During the Afghanistan insurgency, the Reagan Doctrine took a major turn when it decided to provide the Mujahedeen with missiles (Pontuso, 2011). The Mujahedeen had experienced a lot of hardships in trying to suppress the Soviet because of the communist’s added air advantage. With this missiles, they were able to bring down their jet fighters and limit them to the ground. This made them be able to use their CIA training to infringe the Soviets completely. Ironically, America’s most wanted criminal of all times, Osama Bin Laden, was one of the trainees of the Mujahedeen (Lord and Dale, 2007). He had been part of the Mujahedeen. Nevertheless, the Regan Doctrine is remembered for bringing an end to communism and the Soviet Union in general. 

Effects of the Reagan Doctrine to the U.S. and the World

Following the pressure from the insurgencies in Afghanistan, the Soviet ended its rule in the country in 1989 (Diggins, 2008). President Mikhail Gorbachev of the Soviet called it to an end after he saw that there was nothing more they could do following the U.S. support of Mujahedeen.
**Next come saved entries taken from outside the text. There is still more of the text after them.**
Relaxed structures: P6/mmm NbB2(10-11) on I4/mmm In(101)

5 cells of NbB2(10-11) on 7 of In(101), with [10-1-2] along [15-1]; the film is strained by +2.6% and −1.6% in the plane and +0.3% along its normal. The learned potential PET-MAD placed the film on the substrate, for up to three pairs of terminations. DFT then relaxed up to 6 Å on each side of the interface, with the rest of the substrate held and the rest of the film rigid, and the same atoms of each slab alone.

The interface (60 B, 35 In and 30 Nb atoms), relaxed in r2SCAN+rVV10:
125
Lattice="-8.2675 2.8819 0 -6.614 -5.7638 0 0 0 38.4" pbc="T T F"
In -8.268 -4.714 7.227
In -13.228 -1.832 7.227
In -9.921 -1.832 7.227
In -6.614 -1.832 7.227
In -3.307 -1.832 7.227
In -8.268 1.05 7.227
In -4.96 1.05 7.227
In -6.614 -5.7 9.934
In -11.574 -2.818 9.934
In -8.267 -2.818 9.934
In -4.96 -2.818 9.934
In -9.921 0.064 9.934
In -6.614 0.064 9.934
In -3.307 0.064 9.934
In -9.921 -3.795 12.565
In -6.614 -3.795 12.565
In -11.575 -0.913 12.565
In -8.268 -0.913 12.565
In -4.96 -0.913 12.565
In -1.653 -0.913 12.565
In -6.614 1.969 12.565
In -8.214 -4.847 15.176
In -9.952 -1.961 15.233
In -6.655 -1.911 15.184
In -4.941 0.951 15.212
In -13.234 -1.875 15.31
In -8.206 0.932 15.28
In -3.314 -1.955 15.357
In -8.557 -2.797 17.824
In -3.196 0.021 17.802
In -6.664 -5.284 17.936
In -5.536 -2.253 17.948
In -11.61 -1.932 17.96
In -9.532 0.414 17.962
In -6.288 0.855 17.968
B -14.03 -2.726 20.204
B -9.403 -2.728 20.176
B -4.755 -2.727 20.183
B -8.403 0.153 20.183
B -3.774 0.157 20.174
Nb -11.709 -3.535 20.552
Nb -7.073 -3.527 20.553
Nb -10.709 -0.653 20.566
Nb -1.455 -0.652 20.554
Nb -6.082 -0.648 20.567
B -9.356 -4.352 20.726
B -12.985 -1.475 20.723
B -8.359 -1.472 20.714
B -3.723 -1.476 20.721
B -7.372 1.408 20.733
B -8.268 -4.729 22.212
B -11.909 -1.851 22.212
B -7.278 -1.846 22.212
B -2.649 -1.849 22.213
B -6.287 1.034 22.215
Nb -14.189 -2.667 22.584
Nb -9.555 -2.67 22.576
Nb -4.927 -2.669 22.575
Nb -8.566 0.212 22.579
Nb -3.935 0.213 22.575
B -11.853 -3.481 22.905
B -7.225 -3.478 22.904
B -10.862 -0.599 22.91
B -6.232 -0.598 22.91
B -1.603 -0.598 22.905
B -10.747 -3.864 24.301
B -6.119 -3.863 24.302
B -9.755 -0.982 24.302
B -5.126 -0.983 24.301
B -8.765 1.9 24.303
Nb -8.412 -4.677 24.663
Nb -12.05 -1.798 24.66
Nb -7.421 -1.798 24.66
Nb -2.794 -1.795 24.661
Nb -6.428 1.085 24.661
B -14.345 -2.613 25
B -9.716 -2.613 25
B -5.086 -2.613 25
B -8.723 0.269 25
B -4.094 0.269 25
B -13.256 -2.992 26.397
B -8.627 -2.992 26.397
B -3.997 -2.992 26.397
B -7.635 -0.11 26.397
B -3.005 -0.11 26.397
Nb -10.939 -3.799 26.743
Nb -6.309 -3.799 26.743
Nb -9.947 -0.917 26.743
Nb -5.317 -0.917 26.743
Nb -8.955 1.964 26.743
B -8.608 -4.612 27.093
B -12.246 -1.73 27.093
B -7.616 -1.73 27.093
B -2.986 -1.73 27.093
B -6.624 1.151 27.093
B -7.527 -4.99 28.492
B -11.165 -2.108 28.492
B -6.535 -2.108 28.492
B -10.173 0.773 28.492
B -5.543 0.773 28.492
Nb -13.47 -2.917 28.825
Nb -8.84 -2.917 28.825
Nb -4.21 -2.917 28.825
Nb -7.848 -0.036 28.825
Nb -3.218 -0.036 28.825
B -11.112 -3.74 29.185
B -6.483 -3.74 29.185
B -10.12 -0.858 29.185
B -5.49 -0.858 29.185
B -9.128 2.024 29.185
Nb -7.725 -4.921 30.825
B -10.054 -4.107 30.787
B -5.424 -4.107 30.787
Nb -11.363 -2.039 30.825
Nb -6.733 -2.039 30.825
B -9.062 -1.226 30.787
B -4.432 -1.226 30.787
Nb -10.371 0.842 30.825
Nb -5.741 0.843 30.825
B -8.07 1.656 30.787
B -13.577 -2.88 31.209
B -8.948 -2.88 31.209
B -4.318 -2.88 31.209
B -7.955 0.002 31.209
B -3.326 0.002 31.209

The strained slab of P6/mmm NbB2(10-11) alone (60 B and 30 Nb atoms), relaxed in r2SCAN+rVV10:
90
Lattice="-8.2675 2.8819 0 -6.614 -5.7638 0 0 0 25.6" pbc="T T F"
B -14.138 -2.678 7.295
B -9.508 -2.678 7.295
B -4.878 -2.678 7.295
B -8.516 0.204 7.295
B -3.886 0.203 7.295
B -9.411 -4.324 7.676
Nb -11.757 -3.506 7.693
Nb -7.127 -3.506 7.693
B -13.048 -1.442 7.675
B -8.418 -1.441 7.675
B -3.788 -1.442 7.675
Nb -10.765 -0.624 7.693
Nb -6.135 -0.624 7.693
Nb -1.505 -0.624 7.693
B -7.426 1.44 7.675
B -8.342 -4.696 9.318
B -11.98 -1.814 9.318
B -7.35 -1.814 9.318
B -2.72 -1.814 9.318
B -6.358 1.068 9.318
Nb -14.252 -2.643 9.689
Nb -9.623 -2.643 9.689
Nb -4.993 -2.643 9.689
Nb -8.63 0.239 9.689
Nb -4.001 0.239 9.689
B -11.915 -3.451 10.01
B -7.285 -3.451 10.01
B -10.922 -0.569 10.01
B -6.293 -0.569 10.01
B -1.663 -0.569 10.01
B -10.805 -3.835 11.401
B -6.175 -3.835 11.401
B -9.813 -0.953 11.401
B -5.183 -0.953 11.401
B -8.821 1.929 11.401
Nb -8.459 -4.649 11.763
Nb -12.097 -1.767 11.763
Nb -7.467 -1.767 11.763
Nb -2.837 -1.767 11.763
Nb -6.475 1.115 11.763
B -14.403 -2.583 12.101
B -9.774 -2.583 12.101
B -5.144 -2.583 12.101
B -8.781 0.299 12.101
B -4.152 0.299 12.101
B -13.314 -2.963 13.497
B -8.684 -2.963 13.497
B -4.055 -2.963 13.497
B -7.692 -0.081 13.497
B -3.063 -0.081 13.497
Nb -10.997 -3.77 13.844
Nb -6.367 -3.77 13.844
Nb -10.005 -0.888 13.844
Nb -5.375 -0.888 13.844
Nb -9.013 1.994 13.844
B -8.666 -4.583 14.194
B -12.304 -1.701 14.194
B -7.674 -1.701 14.194
B -3.044 -1.701 14.194
B -6.682 1.181 14.194
B -7.585 -4.961 15.592
B -11.223 -2.079 15.592
B -6.593 -2.079 15.592
B -10.231 0.803 15.592
B -5.601 0.803 15.592
Nb -13.528 -2.888 15.925
Nb -8.898 -2.888 15.925
Nb -4.268 -2.888 15.925
Nb -7.906 -0.006 15.925
Nb -3.276 -0.006 15.925
B -11.17 -3.711 16.285
B -6.54 -3.711 16.285
B -10.178 -0.829 16.285
B -5.548 -0.829 16.285
B -9.186 2.053 16.285
Nb -7.783 -4.892 17.926
B -10.112 -4.078 17.887
B -5.482 -4.078 17.887
Nb -11.421 -2.01 17.926
Nb -6.791 -2.01 17.926
B -9.12 -1.196 17.887
B -4.49 -1.196 17.887
Nb -10.429 0.872 17.926
Nb -5.799 0.872 17.926
B -8.128 1.686 17.887
B -13.635 -2.85 18.309
B -9.005 -2.85 18.309
B -4.376 -2.85 18.309
B -8.013 0.032 18.309
B -3.384 0.032 18.309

The war in Nicaragua consequently came to an end in 1990 with Somoza out of power (Pontuso, 2011). Soviet rule and occupation in Cambodia were also terminated.
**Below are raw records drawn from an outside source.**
Relaxed structures: KInS2

Films of KInS2 were cut with (100) or (101) faces. Each has the bulk's composition, and bare surfaces. The in-plane lattice was held at the bulk's, and all atoms relaxed.

KInS2 (I4/mcm), relaxed in HSE06:
{"group": "I4/mcm", "cell": {"a": 7.875, "c": 6.729}, "sites": [["In", "4b", 0, 0.5, 0.25], ["K", "4a", 0, 0, 0.25], ["S", "8h", 0.165, 0.335, 0.5]]}

KInS2 (I4/mcm), relaxed in PBEsol:
{"group": "I4/mcm", "cell": {"a": 7.705, "c": 6.671}, "sites": [["In", "4b", 0, 0.5, 0.25], ["K", "4a", 0, 0, 0.25], ["S", "8h", 0.1701, 0.3299, 0.5]]}

KInS2 (I4/mcm), relaxed in r2SCAN+SOC:
{"group": "I4/mcm", "cell": {"a": 7.812, "c": 6.717}, "sites": [["In", "4b", 0, 0.5, 0.25], ["K", "4a", 0, 0, 0.25], ["S", "8h", 0.1674, 0.3326, 0.5]]}

The (100) surface of KInS2 (I4/mcm), 15.4 Å film, relaxed in HSE06:
32
Lattice="7.8763 0 0 0 6.7291 0 0 0 27.1778" pbc="T T F"
S 6.45 0 6.389
S 1.426 3.365 6.389
In 0 1.682 7.514
In 0 5.047 7.514
K 3.938 1.682 7.845
K 3.938 5.047 7.845
S 1.324 0 8.828
S 6.553 3.365 8.828
S 5.221 0 10.387
S 2.656 3.365 10.387
K 0 1.682 11.51
K 0 5.047 11.51
In 3.938 1.682 11.708
In 3.938 5.047 11.708
S 2.609 0 12.968
S 5.267 3.365 12.968
S 6.548 0 14.21
S 1.329 3.365 14.21
In 0 1.682 15.47
In 0 5.047 15.47
K 3.938 1.682 15.668
K 3.938 5.047 15.668
S 1.282 0 16.791
S 6.594 3.365 16.791
S 5.262 0 18.349
S 2.615 3.365 18.349
K 0 1.682 19.332
K 0 5.047 19.332
In 3.938 1.682 19.664
In 3.938 5.047 19.664
S 2.512 0 20.789
S 5.364 3.365 20.789

The (100) surface of KInS2 (I4/mcm), 15.4 Å film, relaxed in PBEsol:
32
Lattice="7.7052 0 0 0 6.6712 0 0 0 27.1778" pbc="T T F"
S 6.299 0 6.519
S 1.407 3.336 6.519
In 0 1.668 7.687
In 0 5.003 7.687
K 3.853 1.668 7.937
K 3.853 5.003 7.937
S 1.335 0 9.006
S 6.37 3.336 9.006
S 5.145 0 10.405
S 2.56 3.336 10.405
K 0 1.668 11.581
K 0 5.003 11.581
In 3.853 1.668 11.736
In 3.853 5.003 11.736
S 2.516 0 13.014
S 5.189 3.336 13.014
S 6.369 0 14.164
S 1.336 3.336 14.164
In 0 1.668 15.442
In 0 5.003 15.442
K 3.853 1.668 15.596
K 3.853 5.003 15.596
S 1.293 0 16.773
S 6.412 3.336 16.773
S 5.188 0 18.172
S 2.517 3.336 18.172
K 0 1.668 19.241
K 0 5.003 19.241
In 3.853 1.668 19.491
In 3.853 5.003 19.491
S 2.446 0 20.659
S 5.259 3.336 20.659

The (100) surface of KInS2 (I4/mcm), 15.4 Å film, relaxed in r2SCAN:
32
Lattice="7.8123 0 0 0 6.7183 0 0 0 27.1778" pbc="T T F"
S 6.394 0 6.44
S 1.418 3.359 6.44
In 0 1.68 7.592
In 0 5.039 7.592
K 3.906 1.68 7.867
K 3.906 5.039 7.867
S 1.333 0 8.911
S 6.479 3.359 8.911
S 5.199 0 10.383
S 2.614 3.359 10.383
K 0 1.68 11.548
K 0 5.039 11.548
In 3.906 1.68 11.71
In 3.906 5.039 11.71
S 2.572 0 12.984
S 5.241 3.359 12.984
S 6.478 0 14.194
S 1.334 3.359 14.194
In 0 1.68 15.468
In 0 5.039 15.468
K 3.906 1.68 15.63
K 3.906 5.039 15.63
S 1.292 0 16.795
S 6.52 3.359 16.795
S 5.24 0 18.267
S 2.573 3.359 18.267
K 0 1.68 19.31
K 0 5.039 19.31
In 3.906 1.68 19.585
In 3.906 5.039 19.585
S 2.488 0 20.738
S 5.324 3.359 20.738

The (100) surface of KInS2 (I4/mcm), 15.4 Å film, relaxed in r2SCAN+SOC:
32
Lattice="7.8121 0 0 0 6.7171 0 0 0 27.1778" pbc="T T F"
S 6.395 0 6.441
S 1.417 3.359 6.441
In 0 1.679 7.593
In 0 5.038 7.593
K 3.906 1.679 7.867
K 3.906 5.038 7.867
S 1.333 0 8.911
S 6.479 3.359 8.911
S 5.198 0 10.384
S 2.614 3.359 10.384
K 0 1.679 11.548
K 0 5.038 11.548
In 3.906 1.679 11.71
In 3.906 5.038 11.71
S 2.572 0 12.984
S 5.24 3.359 12.984
S 6.478 0 14.194
S 1.334 3.359 14.194
In 0 1.679 15.468
In 0 5.038 15.468
K 3.906 1.679 15.63
K 3.906 5.038 15.63
S 1.292 0 16.794
S 6.52 3.359 16.794
S 5.239 0 18.267
S 2.573 3.359 18.267
K 0 1.679 19.31
K 0 5.038 19.31
In 3.906 1.679 19.585
In 3.906 5.038 19.585
S 2.489 0 20.737
S 5.323 3.359 20.737

The (101) surface of KInS2 (I4/mcm), 12.6 Å film, relaxed in HSE06:
20
Lattice="6.5066 0.0179 0 -1.7568 6.265 0 0 0 23.8929" pbc="T T F"
K -1.21 5.215 6.334
S 0.493 2.305 6.681
S 4.088 0.058 7.307
In 2.597 1.954 7.692
S 4.151 3.49 8.849
In 5.477 1.357 8.961
K 0.925 4.561 9.507
S 1.273 1.148 9.888
S 4.64 0.344 11.282
K 2.937 3.273 11.946
In -1.321 6.23 11.946
S -0.346 4.113 12.611
S 1.346 1.093 14.005
K 4.724 1.688 14.386
In 0.401 5.195 14.932
S 2.814 4.501 15.044
In 1.761 2.586 16.201
S -0.471 3.504 16.586
S 2.671 0.658 17.212
K 4.179 6.078 17.559

The (101) surface of KInS2 (I4/mcm), 12.6 Å film, relaxed in PBEsol:
20
Lattice="6.3884 0.0001 0 -1.7417 6.1463 0 0 0 23.8929" pbc="T T F"
K -1.165 5.158 6.393
S 0.413 2.282 6.724
S 3.984 0.018 7.303
In 2.538 1.948 7.705
S 4.063 3.487 8.894
In 5.361 1.319 8.979
K 0.869 4.455 9.529
S 1.273 1.132 9.912
S 4.491 0.313 11.282
K 2.861 3.182 11.946
In -1.335 6.083 11.946
S -0.345 3.968 12.611
S 1.321 1.096 13.981
K 4.628 1.613 14.364
In 0.386 5.08 14.914
S 2.826 4.422 14.999
In 1.762 2.535 16.188
S -0.49 3.401 16.59
S 2.662 0.582 17.169
K 4.118 5.994 17.499

The (101) surface of KInS2 (I4/mcm), 12.6 Å film, relaxed in r2SCAN:
20
Lattice="6.4653 0.0091 0 -1.754 6.2228 0 0 0 23.8929" pbc="T T F"
K -1.172 5.215 6.358
S 0.463 2.325 6.693
S 4.04 0.049 7.291
In 2.573 1.969 7.696
S 4.121 3.498 8.885
In 5.429 1.338 8.969
K 0.897 4.507 9.516
S 1.271 1.132 9.895
S 4.569 0.319 11.286
K 2.895 3.221 11.946
In -1.341 6.161 11.946
S -0.354 4.04 12.607
S 1.327 1.089 13.998
K 4.677 1.649 14.377
In 0.392 5.146 14.924
S 2.827 4.476 15.008
In 1.778 2.57 16.196
S -0.469 3.458 16.601
S 2.696 0.637 17.199
K 4.168 6.075 17.535

The (101) surface of KInS2 (I4/mcm), 12.6 Å film, relaxed in r2SCAN+SOC:
20
Lattice="6.4649 0.0093 0 -1.7537 6.2224 0 0 0 23.8929" pbc="T T F"
K -1.169 5.215 6.363
S 0.464 2.326 6.694
S 4.039 0.049 7.294
In 2.574 1.97 7.695
S 4.123 3.497 8.884
In 5.428 1.338 8.971
K 0.898 4.506 9.519
S 1.27 1.129 9.896
S 4.569 0.318 11.288
K 2.893 3.219 11.946
In -1.341 6.16 11.946
S -0.355 4.04 12.605
S 1.325 1.088 13.997
K 4.675 1.65 14.374
In 0.392 5.145 14.922
S 2.826 4.478 15.009
In 1.779 2.571 16.198
S -0.469 3.457 16.599
S 2.697 0.638 17.199
K 4.168 6.077 17.53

The U.S. emanated as the global superpower upon bringing an end to the Soviet (Diggins, 2008). Both nations had been in a battle for supremacy and control of the world. Despite there being attempts by other presidents to bring to an end the Soviet domination, President Reagan was the only one who orchestrated a fearless run through his doctrine. It was initially feared that coming out openly to oppose communism would result in a nuclear conflict between the two. 

Advantages and Disadvantages of the Reagan Doctrine .

Being at the helm of the president’s legacy, the Reagan Doctrine had its merits and demerits. The most significant advantage was that it led to the decline of the Soviet Union (Diggins, 2008). America realised that it had lagged in fear of a nation that could not match up to its metal (Roskin & Berry, 2010). The U.S. found an opportunity to expand its military technology. Additionally, it also exposed the negative side of communism and upheld capitalism as the best and most viable political system. The end of the Soviet Union also led to the eventual demise of the Cold War that had lasted for close to 45 years. 

However, the Regan Doctrine had its drawbacks, some which were not visualised until the beginning of the 21st Century. The countries that it aided to eliminate Soviet rule were not concerned about the U.S. interests and were only concerned about eradicating the Soviets from their countries (Diggins, 2008). They also armed people who had questionable records in regards to human rights violations thus strengthening them. Apart from Bin Laden, Saddam Hussein also benefited from this doctrine and used it to acquire massive weaponry. Later on, both individuals became enemies of the U.S, and a lot of resources were wasted in tracking them down. 


In conclusion, the Reagan Doctrine was a huge step in the defining moment of American history. It set a stage for the future presidents to embrace in matters of foreign policy and prepared a simple way to for them. Despite its shortcomings in aiding in the building of most wanted criminals, it is important to look at the bigger picture and see the threat it eliminated. It was one bold move that got the work done.


Diggins, J. P. (2008). Ronald Reagan: Fate, Freedom, and the Making of History . New York, NY: W. W. Norton & Company Limited.

Lord, C. & Dale, H. (2007). Public Diplomacy and the Cold War: Lessons learned. Heritage . Retrieved on 2 February 2017 from http://www.heritage.org/research/reports/2007/09/public-diplomacy-and-the-cold-war-lessons-learned.

Pontuso, J. (2011). Reagan Doctrine. First Principles Journal . Retrieved on 2 February 2017 from http://www.firstprinciplesjournal.com/articles.aspx?article=713&theme=frmar&loc=b.

Roskin, M. & Berry, N. (2010). IR: The New World of International Relations . London: Pearson.